For each given query, left and right, we are going to add the given value at the left index of the right, remember only at left index. And for the right value, we are going to check if the value right is not equal to the last index of the array, if the given condition satisfied then we are going to update the given value index, we will subtract the given value from the right index of the array and store it to the right position index of the array itself. For each and every query, we are going to perform these operations.

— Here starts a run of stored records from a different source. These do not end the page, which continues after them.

Surrogate-model predictions for known or invented materials

Q: What does ML-HSE06+SOC give for In0.5Ga0.5As/In0.5Al0.5P on InP(001) (remark: this method failed a lab check)?
A: The hole barrier from the first layer into the second is 0.54 eV.

Q: What does ML-HSE06+SOC give for the InAsP (P fraction 0.375)/AlGaAs (Al fraction 0.375) heterojunction on a (001) InAs0.75P0.25 substrate (remark: this method failed a lab check)?
A: The hole barrier from the first layer into the second is -0.22 eV.

Task: estimate the ML-HSE06+SOC result for the InGaSb (In fraction 0.4375)/AlGaAs (Al fraction 0.375) heterojunction on a (110) In0.5Al0.5As0.3125P0.6875 substrate (remark: this method failed a lab check).
Answer: hole barrier from the first layer into the second 1.43 eV

Q: What does ML-HSE06+SOC give for the InGaAs (In fraction 0.6875)/MgSSe (Se fraction 0.75) heterojunction on a (001) InAs substrate (remark: this method failed a lab check)?
A: The hole barrier from the first layer into the second is 1.75 eV.

Q: What does ML-HSE06+SOC give for the SiGe (Ge fraction 0.71875)/SiGe (Ge fraction 0.1875) heterojunction on a (110) Si substrate (remark: this method failed a lab check)?
A: The hole barrier from the first layer into the second is 0.57 eV.

Q: What does ML-HSE06+SOC give for Zn0.0625Cd0.9375Se/Hg0.1875Zn0.5625Mg0.25S on Ge(110) (remark: this method failed a lab check)?
A: The hole barrier from the first layer into the second is 0.88 eV.

Task: estimate the ML-HSE06+SOC result for the GaAsP (P fraction 0.6875)/InAlP (In fraction 0.125) heterojunction on a (001) GaAs substrate (remark: this method failed a lab check).
Answer: hole barrier from the first layer into the second 0.67 eV

Q: What does ML-HSE06+SOC give for the AlAsP (P fraction 0.875)/GaAsSb (Sb fraction 0.9375) heterojunction on a (001) In0.15Ga0.85As substrate (remark: this method failed a lab check)?
A: The hole barrier from the first layer into the second is -1.75 eV.

Q: What does ML-HSE06+SOC give for the InGaP (In fraction 0.9375)/AlAsP (P fraction 0.625) heterojunction on a (110) GaAs0.5625Sb0.4375 substrate (remark: this method failed a lab check)?
A: The hole barrier from the first layer into the second is 0.14 eV.

Q: What does ML-HSE06+SOC give for the ZnSTe (Te fraction 0.8125)/HgCdSe (Hg fraction 0.625) heterojunction on a (001) GaAs substrate (remark: this method failed a lab check)?
A: The hole barrier from the first layer into the second is 0.30 eV.

Task: estimate the ML-HSE06+SOC result for the InGaN (In fraction 0.1875)/AlN heterojunction on a (0001) GaN substrate (remark: this method failed a lab check).
Answer: hole barrier from the first layer into the second 0.76 eV

Q: What does ML-HSE06+SOC give for the Cd0.8125Mg0.1875S0.9375Te0.0625/CdMgS (Cd fraction 0.6875) heterojunction on a (001) InP substrate (remark: this method failed a lab check)?
A: The hole barrier from the first layer into the second is 0.38 eV.

Task: estimate the ML-HSE06+SOC result for the InGaAs (In fraction 0.9375)/Hg0.3125Cd0.625Mg0.0625Te heterojunction on a (001) GaSb substrate (remark: this method failed a lab check).
Answer: hole barrier from the first layer into the second -0.27 eV

Q: What does ML-HSE06+SOC give for the MgZnO (Mg fraction 0.125)/Mg0.1875Cd0.1875Zn0.625O heterojunction on a (10−10) MgO substrate (remark: this method failed a lab check)?
A: The hole barrier from the first layer into the second is 0.01 eV.

Q: What does ML-HSE06+SOC give for the GaAsP (P fraction 0.125)/Al0.0625Ga0.9375As0.4375P0.5625 heterojunction on a (110) GaAs substrate (remark: this method failed a lab check)?
A: The hole barrier from the first layer into the second is 0.17 eV.

Q: What does ML-HSE06+SOC give for InP/GaAs0.0625Sb0.9375 on In0.375Ga0.625As(001) (remark: this method failed a lab check)?
A: The hole barrier from the first layer into the second is -1.25 eV.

Now we have to print the array, but before that, we are going to update all the value, the addition operation we have performed, we need to update that. So update the array, by traversing the array and adding up the current value and the previous value of the given array and store it to the current position of the array. Then after, we are going to print the array.
Code
Implementation in C++ for Constant time range add operation on an array
#include<iostream>
using namespace std;
void update(int arr[], int N)
{
for (int i = 1; i < N; i++)
arr[i] += arr[i - 1];
}
void addOperation(int arr[], int N, int left, int right, int value)
{
arr[left] += value;
if (right != N - 1)
arr[right + 1] -= value;
}
void printArray(int arr[], int N)
{
update(arr, N);
for (int i = 0; i < N; i++)
cout << arr[i] << " ";
cout << endl;
}
int main()
{
int N = 5;
int arr[N] = {0};
addOperation(arr, N, 0, 2, 50);
addOperation(arr, N, 3, 4, 20);
addOperation(arr, N, 1, 3, 30);
printArray(arr, N);
return 0;
}
50 80 80 50 20
Implementation in Java for Constant time range add operation on an array
class AddOperation
{
static void update(int arr[], int N)
{
for (int i = 1; i < N; i++)
arr[i] += arr[i - 1];
}
static void addOperation(int arr[], int N, int left, int right, int value)
{
arr[left] += value;
if (right != N - 1)
arr[right + 1] -= value;
}
static void printArray(int arr[], int N)
{
update(arr, N);
for (int i = 0; i < N; i++)
System.out.print(""+arr[i]+" ");
System.out.print("\n");
}
public static void main (String[] args)
{
int N = 5;
int arr[] = new int[N];
addOperation(arr, N, 0, 2, 50);
addOperation(arr, N, 3, 4, 20);
addOperation(arr, N, 1, 3, 30);
printArray(arr, N);
}
}
50 80 80 50 20
Complexity Analysis
Time Complexity
O(N + Q) where “N” is the number of elements in the array and “Q” is the number of queries. Because we have incremented the value at left index and decremented the value at the right+1 index if it exists in the boundary of the array.
Space Complexity
O(N) where “N” is the number of elements in the array.